There are plenty of ways to get tough with China. The Trump administration’s overall aggressive stance on trade with China is a good example, as are America’s Freedom of Navigation actions in the South China Sea. In terms of the telecommunications industry, the US already effectively prevents major Chinese firms like ZTE and Huawei from selling into the US. The US could continue that ban, and play hardball in other areas that impact national security.
Rubio suggests ZTE sanction violation is a smokescreen
But crippling and effectively killing a Chinese company is not the right way to get tough. That is what the senate voted to do yesterday, passing legislation that forces the Trump Administration to reinstate a penalty to Chinese firm ZTE that is largely a death sentence for the company. There are a number of reasons why this is the wrong approach, none more compelling than the one demonstrated by the following tweet from Senator Marco Rubio:
“This “deal” with #ZTE may keep them from selling to Iran and North Korea. That’s good. But it will do nothing to keep us safe from corporate & national security espionage. That is dangerous. Now Congress will need to act to keep America safe from #China.”
ZTE shouldn’t be penalized for a violation it hasn’t committed
By “deal” Rubio is referring to the decision Donald Trump made to change the ZTE penalty to one that will not drive ZTE out of business. What Rubio is really saying is, “Let’s use ZTE’s sanction violation as an excuse to destroy them for national security reasons.” The problem is, this is not how the rule of law works. We don’t punish violators for potential misdeeds, only for infractions that have actually occurred. We don’t use economic penalties as a sideways means of achieving national security goals. Rubio and his colleagues are going to make targets of Apple, GM, P&G and other leading American companies that are doing well in China. This is a huge mistake. Donald Trump has this one right and needs to stick to his guns.

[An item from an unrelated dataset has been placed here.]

the atoms' spin on one C, it has 2 O at 1.34 to 1.44 Å. At a charge of +4, it has 3 O at 1.25 to 1.32 Å, and one Al atom has moved 1.2 Å away from it. At a charge of 0, it has 1 O at 1.29 Å, and one O atom has moved 0.8 Å away from it. At a charge of −1, with one unpaired electron and 64% of the atoms' spin on one C and one O, it has 1 O at 1.38 Å, and one O atom has moved 1.6 Å away from it.", "The defect's own relaxation in HSE06 gained 0.04 eV at +4, 0.03 eV at +3, 0.03 eV at +2, 0.02 eV at +1, 0.02 eV at 0, 0.01 eV at −1 and 0.01 eV at −2.", "The following capture's numbers are only for information, and aren't settled, since one of its two states isn't counted as stable. At a charge of +3 the defect can capture a hole from the valence-band top, which frees 3.16 eV. The atoms then move, by 2.1 amu^½ Å in mass-weighted distance, and give 2.49 eV to phonons, so the emission peaks at 0.67 eV. Of that relaxation, 0.43 eV is the correction for the cell's size, mostly for the ions' polarisation beyond it. The motion and its forces are only those within the cell. By the forces that set off that motion, the phonons' mean energy is 94 meV, and so the Huang–Rhys factor is 26. That makes the band 1.14 eV wide at half its height in the cold, and 1.17 eV at 300 K. The two states' parabolas cross 0.04 eV up, which is the classical barrier to capture without light. Any error in HSE06's gap passes into these energies. This capture is at the level (+4/+3), 3.16 eV above the valence-band top and 3.14 eV below the conduction-band bottom. That isn't among the levels above, since the state at a charge of +3 misses being stable by 0.32 eV where it comes nearest. In that state, with one unpaired electron and 48% of the atoms' spin on one C, it has 3 O at 1.33 to 1.43 Å, and one Al atom has moved 1.1 Å away from it.", "HSE06 often makes so wide a gap too narrow, by a few tenths of an eV or, in the widest, by over 2 eV, so levels may lie further from one edge or both than is given, and one just inside the true gap may be missed."], "on DD-RSH-CAM": ["Our DFT code then relaxed the perfect cell and eight of the defect's structures in DD-RSH-CAM, on the same lattice. The perfect cell's atoms moved by up to 0.02 Å, which gained 0.08 eV, and the defect's structures were given the same moves beforehand. The valence-band top is the perfect cell's highest level, moved by DD-RSH-CAM's 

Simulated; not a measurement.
{"formula": "Re2OBr8", "space_group": "P-1", "property": "plasma frequency and Fermi velocity", "method": {"name": "r²SCAN+rVV10", "program": "The DFT code and BoltzTraP2 26.3.1", "known_error": "In our tests on 28 metals, its plasma frequencies missed the measured ones by 13% in the median and were mostly too high, most of all in the magnets Fe and FeSn, at 1.7 and 2.6 times the measured."}, "notes": ["BoltzTraP2 interpolated the bands from 506 irreducible k-points. The sums over the Fermi surface are at 300 K, without spin–orbit coupling. The plasma frequency is Drude's, unscreened. All electrons are taken to have one mean free path λ, which isn't calculated. Correlations that make electrons heavier are left out.", "These are the figures of the magnetic order that is given, and can change much with that order.", "The remaining notes are on the crystal's structure and ground state.", "The ground state's two gaps alone don't show whether spin–orbit coupling has inverted the bands.", "Without a U, r²SCAN+rVV10 can turn an insulating oxide or halide with moments into a metal.", "The magnetic orders were compared without spin–orbit coupling, which is strong on Re, and can change which is lowest.", "r²SCAN+rVV10 can give a metal moments that are too large, or that the real one lacks, and can choose the wrong order."], "caution": "Some of these results are doubtful; see the notes after them.", "values": {"plasma_frequency_eV": 0.25, "rms_fermi_velocity_1e5_m_per_s": 0.72, "resistivity_times_mean_free_path_1e-16_ohm_m2": 638, "lowest_plasma_frequency_eV": 0.17, "highest_plasma_frequency_eV": 0.34, "resistivity_times_mean_free_path_along_best_axis_1e-16_ohm_m2": 379, "resistivity_times_mean_free_path_along_worst_axis_1e-16_ohm_m2": null}, "structure": {"cell": {"a": 6.713, "b": 6.866, "c": 7.303, "alpha": 74.03, "beta": 73.9, "gamma": 84.94}, "sites": [["Re", "2i", 0.0877, 0.2614, 0.9067], ["O", "1a", 0, 0, 0], ["Br", "2i", 0.1706, 0.6541, 0.2803], ["Br", "2i", 0.1911, 0.6356, 0.802], ["Br", "2i", 0.3203, 0.184, 0.1212], ["Br", "2i", 0.3563, 0.2076, 0.6222]], "relaxed_in": "r²SCAN+rVV10", "starting_structure": "a calculated one from the Alexandria database"}, "ground_state": {"method": "r²SCAN+rVV10", "program": "dft", "energy_above_hull_meV_per_atom": 28, "magnetic_order": "antiferromagnetic"}, "notes_on_the_results": {"notes": ["The plasma frequency is 0.34 eV at 8° from b, 0.20 at 19° from [1−11] and 0.17 at 7° from [10−1], with a root mean square of 0.25. On their own k-mesh, these sums have 0.12 states per eV and atom at the Fermi level.", "The resistivity times λ is 379 × 10⁻¹⁶ Ω m² at 9° from b, 817 at 17° from [1−11] and 1200 at 3° from [10−1], with a harmonic mean of 638. A product of over 999 isn't given as a value, since it is only rough, and the k-mesh's noise can make it far too low.", "A plasma frequency under 0.2 eV may be mostly the k-mesh's noise.", "In this method it has few carriers, whose number rests on a slight overlap of the bands, so these figures are only rough.", "The remaining notes are on the crystal's structure and ground state.", "The crystal's relaxation began in space group C2/m with 11 atoms in the primitive cell, and didn't keep that symmetry.", "The pattern of the opposed spins is in doubt, since the order that was lowest in rougher runs seems to lack a change of structure by which the ground state gained."]}, "run_times": {"this_property": ["r²SCAN+rVV10 single point with band energies, 6 runs (22 atoms, 144 k-points, spin-polarised): from 73 s (bands at 71 k-points) to 3.6 min (bands at 253 k-points) on 16 vCPUs, summing to 13 min.", "BoltzTraP2, band interpolation and Boltzmann transport, 3 runs (22 atoms, 12 bands): from 2 s (71 irreducible k-points) to 4 s (506 irreducible k-points) on 4 vCPUs (AMD EPYC), summing to 8 s.", "Together these used 3.5 vCPU-hours."]}}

ZTE, a telecommunications giant that is one of China’s leading firms, has been found guilty of violating US sanctions against Iran and North Korea. ZTE has already paid a nearly $1 Billion fine. Because ZTE did not adhere to the rest of its agreement with the US Justice Department relative to disciplining its own executives, an additional punishment was levied on ZTE in the form of a 6 year ban on US companies doing business with ZTE. Because ZTE is highly dependent on US suppliers, including leading tech companies like Google, this punishment would effectively put ZTE out of business. The Trump administration has decided to change the punishment to another large fine ($1 Billion) plus more dismissals of senior executives and the board of directors.
Trump Administration has discretion relative to the ZTE penalty
It is critical to note that there is no legal requirement to ban US companies from doing business with ZTE. While the rule of law dictates that ZTE’s violation be addressed, discretion can be applied to the punishment. The Trump administration is merely applying that discretion so as to prevent the prior penalty from inadvertently becoming a death penalty, which adheres to another key aspect of the rule of law—that the punishment should fit the crime. The senators who think ZTE deserves the death penalty are wrong. ZTE wasn’t spying on the US. It didn’t steal critical US technology. A substantial penalty is reasonable. The death penalty is not.
Should the US destroy a good customer?
The irony of this entire situation is that it only arises because ZTE is extremely dependent on American suppliers. We constantly hear that China is stealing US technology. Here is a case in which a leading Chinese company is clearly not stealing technology. It is buying products from American companies in exactly the fashion we want. ZTE is playing by the markets rules. Yet the Senate wants to force them out of business.
Singling out a company for destruction is more direct and more personal than implementing a broad policy against an entire industry or China in general. It will hit China hard. You can bet they will find a way to retaliate, which means American companies will be at risk.
Senators’ comments make the penalty look like a smokescreen
Even without Senator Rubio’s tweet, saving ZTE is the right choice. But that tweet, and the fact that other senators keep making the same points, makes the decision to cripple ZTE much worse. If this were happening to an American company, Americans would think that the sanction violation is a smokescreen and that the real reason to kill the company is for national security and economic reasons. This sets a very bad precedent.
Rest assured, when China does retaliate against an American company, it will site some infraction of the law. Americans will say the legal issue is really a smokescreen. We’ll say China’s motivations are purely economic and political. The Chinese will insist they are simply following their own law, just like America. They might even repeat Senator Rubio’s tweet.